For more comprehensive matching including various protocols:

import re

def extract_urls(text):
    """Extract URLs with common protocols."""
    pattern = r'''
        (?:https?|ftp)://          # Protocol
        (?:[\w-]+\.)+[\w-]+        # Domain
        (?:/[^\s<>"]*)?            # Path (optional)
        |
        www\.[\w-]+\.[\w.-]+       # www URLs
        (?:/[^\s<>"]*)?
    '''
    return re.findall(pattern, text, re.VERBOSE)

text = """
    Check https://example.com/path?query=1
    Also ftp://files.server.com/data
    And www.github.com/user/repo
"""

print(extract_urls(text))
# ['https://example.com/path?query=1', 'ftp://files.server.com/data', 'www.github.com/user/repo']

warning

Regex-based extraction can miss edge cases like URLs without protocols (example.com) or newer TLDs (.pizza, .io). It may also incorrectly match partial strings that look like URLs.

Using urlextract Library

For production accuracy, the urlextract library handles edge cases including TLD validation:

pip install urlextract

from urlextract import URLExtract

extractor = URLExtract()

text = "Visit example.com, check github.io/path, or email test@mail.com"

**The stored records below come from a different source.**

DFT-r2SCAN predicts that triclinic cesium iridium telluride CsIr3Te8 (space group P-1) has a magnetic moment of 0.00 μB/atom.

DFT results

r2SCANh run on Ga2ZnMg3P2N8 (space group P1) finished: theoretical band gap = 3.80 eV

First-principles data

Q: What does HSE give for ZrPSe (space group Immm)?
A: The theoretical band-gap energy is 0.0 eV.

Task: estimate the PBEsol+DMFT result for cubic perovskite BaMoO3 (ε = +1% along [001], all other strain components zero).
Answer: theoretical band-gap energy 0.0 eV

Q: What does HSEsol give for Rb2BeO2 (space group I4/mmm)?
A: The theoretical band-gap energy is 4.1 eV.

Task: estimate the HSE result for Ba3SrTaNbO9 (space group P3m1).
Answer: theoretical band-gap energy 4.6 eV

urls = extractor.find_urls(text)
print(urls)
# ['example.com', 'github.io/path,']

Filter out email addresses if needed:

from urlextract import URLExtract

def extract_urls_only(text):
    """Extract URLs, excluding email addresses."""
    extractor = URLExtract()
    urls = extractor.find_urls(text)
    return [url for url in urls if '@' not in url]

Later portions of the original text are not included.